Reexamining Flow across the Continental Shelf

We present moored observations of flows crossing the continental shelf in the northern California Current System, a highly productive Eastern Boundary upwelling system. Our focus is on the seasonally changing vertical structure of upwelling return flows. Shallower onshore flows can potentially lead to less upwelled nutrients, and this, in turn, may impact the structure of coastal ecosystems. Historically, analyses of such upwelling flows have met with mixed success because the upwelling circulation is typically an order of magnitude or more weaker than coincident alongshelf flows. Our analysis employs a streamwise-normal coordinate system to eliminate meander-induced biases in the cross-shelf flow that are unaccounted for with an alternative, commonly-applied approach. The resulting flow develops an organized pattern midway through the upwelling season. Under upwelling-favorable conditions an onshore return layer occurs just beneath the offshore surface flow, and a third offshore-directed layer exists at depth.

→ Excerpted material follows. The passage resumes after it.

| Crystal | Space group | System | Functional | Lowest zone-center optical phonon frequency (negative if imaginary) [cm⁻¹] |
|---|---|---|---|---|
| c-boron phosphide | - | -3% uniaxial strain along [110], other dimensions held | DFT (PBE) | 808.5 |
| WMoN2 | Pmm2 | +1.5% uniaxial strain along [010] | r2SCAN meta-GGA | 87.92 |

Both subsurface layers strengthen in time. Mechanisms to explain this mean structure are evaluated, and it is suggested that the timing of the development and strengthening of both the interior return flow and the offshore near-bottom layer are consistent with the seasonally-changing direction and magnitude of the large-scale along-shelf sea-level gradient. The change to a poleward sea-level gradient initiates a seasonal relaxation of upwelled isopycnals that likely leads to the near-bottom flow. Late-season enhancement of the interior return flow is related to along-shelf winds but appears to form as a consequence of offshore transport in the near-bottom layer and the need to satisfy coastal mass balance. We suggest that coastal alongshelf pressure gradients are essential components of the coastal response that should be more routinely taken into account when analyzing coastal flows and their relationship to biogeochemical and ecosystem responses.